Written: Jul 08 '02 (Updated Jul 08 '02)
Pros:Del Toro, Cheadle, Guzman
Cons:Pretty much everything else
The Bottom Line: The critical praise heaped on this film astounds me. Did you all not find it as boring and inept as I did?

Plot Details: This opinion reveals minor details about the movie's plot.

"Traffic" is an overlong, unnecessarily complicated movie that thinks it has something new to say about the ‘war on drugs’, but doesn’t. Those who criticize the Nancy Reagan “Just say no” mantra in favour of movies like this -- that ask a lot of stylish questions but provide nary an answer -- are just kidding themselves into complacency.

Ostensibly an attack on the same story from four different viewpoints, I’d say only half of the action was relevant and necessary.

The Mexico scenes, roughly 90% in Spanish, survive mainly on the talents of its hulking lead, Benicio Del Toro. He never does anything flashy or obvious, but ably shows his character’s dangerous dilemma. And his charisma is just enough to save the day, especially when surrounded by a crowd of two-dimensional villains.

The scenes featuring DEA agents Don Cheadle and Luis Guzman are entertaining and surprisingly funny. But they really have no place in this movie. These two fine actors have wonderful chemistry together, but it feels like they have been spliced in from a low budget but finely written buddy movie. I’m not against a little comic relief in the midst of a tense drama, but it just never seemed appropriate here. Their clowning undermines the drama (In interviews, director Steven Soderbergh floated the idea of shooting a prequel featuring these two; a better idea might have been scrapping "Traffic" altogether, and focusing on that instead, the Don and Luis show being a movie I'd much rather see).

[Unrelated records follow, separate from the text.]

Computed values

low-density amorphous InGaZnO$_4$ (4.75 g/cm³), Ga atom (bonded to 5 O at 1.88 to 2.03 Å), quenched structure 3, no defects by HSE06 on r2SCAN geometries (remark: such values missed their lab check; a learned potential made the glass) -> quadrupole coupling C_Q of ⁷¹Ga -14.9 MHz
amorphous In-Ga-Zn oxide (In:Ga:Zn = 2:1:1), Ga atom (bonded to 4 O at 1.83 to 1.86 Å), defect-free, quenched sample 5 by HSE06 on r2SCAN geometries (remark: such values missed their lab check; a learned potential made the glass) -> quadrupole coupling C_Q of ⁷¹Ga 8.3 MHz
amorphous-phase Ga$_2$O$_3$, Ga atom (bonded to 4 O; 3.88 Å from the defect) at interstitial H (charge -1; as a hydroxyl; nearest metals Ga at 2.2 Å, Ga at 2.7 Å, Ga at 3.0 Å, Ga at 3.2 Å and Ga at 3.3 Å) by LAK on r2SCAN geometries (remark: such values missed their lab check; a learned potential made the glass; metals trap two of the electrons, and in HSE06 such forms are almost never as stable as charge +1; includes a lasting rearrangement of the glass) -> quadrupole coupling C_Q of ⁷¹Ga 14.2 MHz
amorphous In-Ga-Zn oxide (In:Ga:Zn = 3:2:1), Ga atom (bonded to 4 O; 3.70 Å from the defect) at an O vacancy (charge +2; the missing O was bonded to 3 In and 1 Ga; nearest metals In at 2.1 Å, In at 2.5 Å, In at 2.5 Å, Ga at 2.8 Å and Ga at 3.7 Å) by HSE06 on r2SCAN geometries (remark: such values missed their lab check; a learned potential made the glass) -> quadrupole coupling C_Q of ⁷¹Ga -20.3 MHz
amorphous Ga-Zn oxide (Ga:Zn = 5:1), Ga atom (bonded to 4 O; 3.25 Å from the defect) at interstitial H (charge -1; as H on metal; nearest metals Ga at 1.5 Å, Ga at 2.0 Å, Ga at 3.2 Å, Zn at 3.3 Å and Ga at 3.6 Å) by HSE06 on r2SCAN geometries (remark: such values missed their lab check; a learned potential made the glass; usually not the lowest form at this charge; includes a lasting rearrangement of the glass) -> quadrupole coupling C_Q of ⁷¹Ga -25.9 MHz
amorphous In-Ga-Zn oxide (In:Ga:Zn = 2:3:1), Ga atom (bonded to 4 O; 2.61 Å from the defect) at interstitial H (charge +1; as a hydroxyl; nearest metals Ga at 2.4 Å, In at 2.4 Å, Zn at 2.5 Å, Ga at 2.6 Å and Ga at 2.9 Å) by HSE06 on r2SCAN geometries (remark: such values missed their lab check; a learned potential made the glass; the sign means little, as η is near 1) -> quadrupole coupling C_Q of ⁷¹Ga 14.9 MHz
amorphous InGaO_x (In/Ga = 1/5), Ga atom (bonded to 4 O at 1.83 to 1.89 Å) (the 3rd highest in coupling of 3 such), quenched structure 1, no defects by LAK on r2SCAN geometries (remark: such values missed their lab check; a learned potential made the glass) -> quadrupole coupling C_Q of ⁷¹Ga -12.6 MHz
amorphous Ga-Zn oxide (Ga:Zn = 2:1), Ga atom (bonded to 5 O; 3.36 Å from the defect) at interstitial H (charge +1; as a hydroxyl; nearest metals Ga at 2.4 Å, Zn at 2.5 Å, Zn at 2.5 Å, Ga at 2.7 Å and Ga at 2.8 Å) by r2SCAN (remark: such values missed their lab check; a learned potential made the glass) -> quadrupole coupling C_Q of ⁷¹Ga -7.2 MHz, field-gradient asymmetry η 0.41
a-InGaZnO (In:Ga:Zn = 1:4:1), Ga atom (bonded to 6 O at 1.91 to 2.33 Å), quenched structure 1, no defects by HSE06 on r2SCAN geometries (remark: such values missed their lab check; a learned potential made the glass) -> quadrupole coupling C_Q of ⁷¹Ga -14.0 MHz
a-InGaZnO (In:Ga:Zn = 1:3:6), Ga atom (bonded to 4 O; 3.54 Å from the defect) at an O vacancy (charge 0; the missing O was bonded to 1 In, 1 Ga and 1 Zn; nearest metals Ga at 1.7 Å, In at 1.8 Å, Zn at 2.5 Å, Zn at 3.3 Å and Zn at 3.5 Å) by r2SCAN (remark: such values missed their lab check; a learned potential made the glass) -> quadrupole coupling C_Q of ⁷¹Ga 15.2 MHz, field-gradient asymmetry η 0.12
amorphous In-Ga-Zn oxide (In:Ga:Zn = 4:2:3), Ga atom (bonded to 4 O at 1.80 to 1.92 Å), defect-free, quenched sample 1 by r2SCAN with semicore states (remark: such values missed their lab check; a learned potential made the glass) -> quadrupole coupling C_Q of ⁷¹Ga 21.6 MHz
a-InGaZnO (In:Ga:Zn = 1:3:2), Ga atom (bonded to 4 O at 1.80 to 1.92 Å), quenched structure 2, no defects by r2SCAN (remark: such values missed their lab check; a learned potential made the glass) -> quadrupole coupling C_Q of ⁷¹Ga -19.6 MHz, field-gradient asymmetry η 0.56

When Ir₆MnNb (space group P6̄m2) is calculated with r2SCAN meta-GGA, the maximum local spin magnetic moment μ_spin within a sphere is 3.52 μB.

We ran r2SCAN meta-GGA on YZnB5O10 (space group P21/c) and found that its V/N is 9 Å^3/atom.

We ran r2SCAN+rVV10 on TiGaBa₂Te₅ (space group Cmc2₁) and found that its Ti quadrupolar coupling constant C_Q (absolute value) is 35.6 MHz and its position of the highest-frequency peak in the titanium NQR spectrum is 7.59 MHz.

When SnPd₈Fe₂ (space group C2/m) is calculated with r2SCAN meta-GGA, the mean Bader basin volume V_Bader of Fe is 10.7 Å3, the mean Bader basin volume V_Bader of Pd is 16.0 Å3 and the mean Bader basin volume V_Bader of Sn is 15.6 Å3.

We ran r2SCAN with spin–orbit coupling on RbFr₃Te₂ (space group P4̄m2) and found that its spin splitting ΔE_VB is 3 meV, its linear-in-k valence-band spin-splitting parameter is 0.06 eV Å and its conduction-band spin splitting is 0.00 meV.

When Sr2EuCu2GaO7 (space group Ima2) is calculated with r2SCAN+U, the principal EFG component V_zz at the Sr site is -3.24 ×10²¹ V/m², the Sr-site field-gradient asymmetry parameter is 0.71, the Sr quadrupolar coupling constant C_Q (absolute value) is 23.9 MHz, the position of the highest-frequency peak in the strontium NQR spectrum is 3.82 MHz, the principal EFG component V_zz at the Cu site is -10.7 ×10²¹ V/m² and the Cu-site field-gradient asymmetry parameter is 0.04.

We ran r2SCAN meta-GGA on CaCu2In3 (space group Cmcm) and found that its electronic DOS at the Fermi energy is 0.21 per eV per atom.

We ran r2SCAN+U shifted to the HSE06 gap on Ca2MnAl2Si3O13 (space group P21/m) and found that its long-wavelength refractive index is 1.81, its high-frequency relative permittivity is 3.29, its n at 589 nm is 1.86, its optical anisotropy Δn in the long-wavelength limit is 0.044, its double refraction for 589 nm light is 0.068 and its direct optical absorption onset E_onset at 1 μm⁻¹ is 1.50 eV.

We ran r2SCAN meta-GGA on Ba₈Sb (space group I4/mmm) and found that its principal EFG component V_zz at the Sb site is -15.0 ×10²¹ V/m², its Sb-site field-gradient asymmetry parameter is 0.07, its Sb quadrupolar coupling constant C_Q (absolute value) is 197 MHz and its position of the highest-frequency peak in the antimony NQR spectrum is 59.1 MHz.

When SnIn₂ (space group I4/mmm) is calculated with r2SCAN meta-GGA, the electronic DOS at the Fermi energy is 0.47 per eV per atom.

When VRb₃S₃ (space group P2₁/c) is calculated with r2SCAN+rVV10, the formation enthalpy is -1.4 eV per atom.

When La₃LiB₂O₈ (space group P3̄m1) is calculated with r2SCAN meta-GGA, the mean Bader basin volume V_Bader of Li is 2.8 Å3, the mean Bader basin volume V_Bader of La is 17.2 Å3, the mean Bader basin volume V_Bader of B is 1.2 Å3 and the mean Bader basin volume V_Bader of O is 12.2 Å3.

We ran r2SCAN meta-GGA on SrMg3SnN4 (space group Cm) and found that its single-crystal elastic constant C44 is 53.0 GPa, its single-crystal elastic constant C55 is 78.3 GPa, its single-crystal elastic constant C66 is 48.8 GPa, its single-crystal elastic constant C15 is 16.8 GPa, its single-crystal elastic constant C25 is -2.5 GPa and its single-crystal elastic constant C35 is 2.2 GPa.

We ran r2SCAN meta-GGA on Ba8IrAu2 (space group C2/m) and found that its electronic DOS at the Fermi energy is 0.63 per eV per atom.

When TcNpBaO₆ (space group P312) is calculated with r2SCAN meta-GGA, the hole effective mass in the ab plane is 2.6 m_e.

When C₁₁H₇ClFN₃O (space group Cc) is calculated with r2SCAN+rVV10, the mean Bader charge on carbon atoms is 0.44 e, the mean Bader charge on hydrogen atoms is 0.17 e, the mean Bader charge on oxygen atoms is -1.22 e, the mean Bader charge on nitrogen atoms is -1.30 e, the mean Bader charge on chlorine atoms is -0.24 e and the mean Bader charge on fluorine atoms is -0.69 e.

When RuSbTe (space group Pmn21) is calculated with r2SCAN meta-GGA, the compression modulus is 115 GPa.

When NaCmSe₂ (space group R3̄m) is calculated with r2SCAN+rVV10, the V/N is 26 Å^3/atom.

When Gd2Mo3O12 (space group Pba2) is calculated with r2SCAN meta-GGA, the electron effective mass m_e* along the c direction is 2.4 m_e, the electron mass parallel to the b-axis is 3.8 m_e and the electron mass parallel to the a-axis is 3.8 m_e.

We ran r2SCAN meta-GGA on In₃Pt₄Sr₂Ge (space group P4̄m2) and found that its N(E_F) including spin-orbit coupling is 0.44 per eV per atom.

When Y2O2Se (space group P63/mmc) is calculated with r2SCAN meta-GGA, the single-crystal elastic constant C11 is 197 GPa, the single-crystal elastic constant C12 is 86.7 GPa, the single-crystal elastic constant C13 is 71.1 GPa, the single-crystal elastic constant C33 is 219 GPa and the single-crystal elastic constant C44 is 72.5 GPa.

When VP4O12 (space group C2/c) is calculated with HSE06 hybrid DFT, the calculated E_g is 3.2 eV.

When MoEuO₄F (space group P2₁/c) is calculated with r2SCAN meta-GGA, the 300 K effective density of valence-band states N_V is 8.8e+20 cm^-3, the ΔE to next VB (same spin) is 0.00 eV and the splitting between the highest spin-up and highest spin-down valence states is 0.23 eV.

When Rb₂FeO₄ (rubidium ferrate(VI)) (space group Pnma) is calculated with r2SCAN+U, the hole eff. mass (b direction) is 7.2 m_e.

Compound & Symmetry & System & expt. & Theory & Remark & Result \\
\hline
TiGaSi & Cmcm & - & - & DFT-r2SCAN & - & electronic DOS in a window of about ±0.2 eV centered on the Fermi energy 0.487 states/eV per atom \\
Rh3Ir & Pm-3m & - & - & DFT (LDA) & - & electronic DOS in a window of about ±0.2 eV centered on the Fermi energy 1.257 states/eV per atom; average electron speed at the Fermi level 5.130 10⁵ m/s \\
RbSr2TaO5 & Immm & - & - & DFT-HSE06 & - & lowest optical-branch frequency at the BZ center (negative for an imaginary mode) 73.31 cm-1 \\
Ga4Al3NP6 & R3m & - & - & r2SCAN0 & - & calculated smallest direct gap 2.121 eV \\
Pb4CdSTe4 & R-3m & biaxial ε∥ = +0.8%, (0001) plane & - & DFT-HSE06 & - & ε⊥ (normal to the (0001) plane) -0.841 % \\
WSe2O & P4/mmm & - & - & DFT-PBEsol & - & electronic DOS in a window of about ±0.4 eV centered on the Fermi energy 0.347 states/eV per atom; frequency of the highest optical mode at Γ in the computed cell 821.5 cm-1 \\
Mg2NbRh4In & P4/mmm & - & - & rVV10 & doubtful: the average over energy may be far from the value at the Fermi level itself, and can even change the other way & electronic DOS in a window of about ±0.2 eV centered on the Fermi energy 0.295 states/eV per atom \\
SnHg2ZnTe4 & P-4m2 & - & - & DFT (LDA) & without LO-TO splitting & highest optical phonon frequency at Γ 175 cm-1 \\
Mo2AlRh & P4/mmm & - & - & DFT-HSE06 & - & calculated electronic band gap 0.00 eV \\
Zr2Au3In2 & R-3m & - & - & DFT-PBEsol & without LO-TO splitting & highest optical phonon frequency at Γ 166 cm-1 \\
TlPO4 & Cmcm & - & volume = 12.73 Å³/atom (diffraction) & SOGGA11 & - & V/N 14.6 Å³ per atom \\
ordered CsCuTe0.75Se0.25 & Cm & uniaxially strained by -3% along [100] & - & DFT-r2SCAN & - & V/N 40.6 Å³ per atom \\
NaAuF2 & R-3m & - & - & DFT-r2SCAN & - & V/N 14.9 Å³ per atom \\
MnFe5Al3 & Fmm2 & - & - & PET-OMat-S (machine-learned potential) & doubtful: the cell and its end members may not have kept one structure & enthalpy of mixing ΔH_mix from the I4/mmm end members Mn2Al and Fe2Al 50.63 meV atom⁻¹ \\
Ca3N2 & R-3c & - & Ca3N2 (Ia-3): formation enthalpy = -431 kJ/mol, or -0.893 eV/atom (298 K, Barin thermochemical tables) & DFT (LDA) & doubtful: it includes the strain energy of another functional's geometry & formation energy per atom -1.10 eV per atom \\
Zr2VTa & R-3m & - & - & DFT-r2SCAN & not the ground state & formation energy per atom 0.17 eV per atom \\
HfZr2Pt3Ni3Zn3 & Imm2 & - & - & PET-OMat-S (machine-learned potential) & - & V/N 15.6 Å³ per atom \\
CrGe & P213 & +0.5% biaxial strain in the (001) plane & - & DFT-PBEsol & without LO-TO splitting & highest optical phonon frequency at Γ 333 cm-1 \\
As4SiS8 & F-43m & - & - & DFT-PBEsol & - & low-frequency dielectric constant 24.5 \\
ordered Ga0.25Al0.75N & Cm & - & Ga0.25Al0.75N (alloy, P63mc): band gap = 5.2 eV (film, doped, 295 K, photoluminescence) & ωB97X & - & calculated electronic band gap 10.10 eV \\
RbAsTe2 & R3m & - & - & DFT-r2SCAN & - & effective mass of electrons 0.13 m_e \\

The Catherine Zeta-Jones scenes are so mishandled that I don’t know where to start. First, the buzz on her character was that she quickly goes from being a sheltered innocent to a Machiavellian drug lord, because her situation demands it. Thus bringing up a series of ethical questions and moral dilemmas. I bought the sheltered innocent part, but the rest was just laughable. A gradual transformation might’ve worked, but she falls so easily into the role vacated by her jailed husband that you have to question how much she really knew all along (which might have been the point; if so, why didn't Soderbergh offer any clues beforehand? That's just shoddy storytelling, if you ask me). And on top of that, her mothering instincts seem to leave her completely. After her son is threatened, the boy never again appears in the film! Would a competent mother ever let him leave her side after that? It is an odd choice, amplified by the fact that Jones lobbied hard to play the role while pregnant. Wouldn't that very fact have made her question her scenes a bit more, make her sensitive to her character's issues? Alas, it doesn't. And don’t get me started on the ineptness of Dennis Quaid’s character, not to mention his acting.

Finally, we have the Michael Douglas scenes. I knew this story would be awful the minute I saw Douglas' ridiculous hair. It makes him look like an ignorant moron, and his actions in his new job as Drug Czar don’t dispel that perception one bit. The whole point of his character was to reveal that no matter how sheltered and mundane your life is, the drugs can find even you. So his daughter gets high. A lot. And when she heads down to the bad part of town, well, our hero Mr. Douglas has to go find her (as if it's the job of the Drug Czar to clean up all the drugs by himself!). At one point he transforms into an older and blander version of his fine vigilante character from "Falling Down". I half expected him to get a buzz-cut and a pair of horn-rimmed glasses. I’d like to say something about the characters of his daughter and his wife, but both were so insubstantial and cliched that there’s really no point.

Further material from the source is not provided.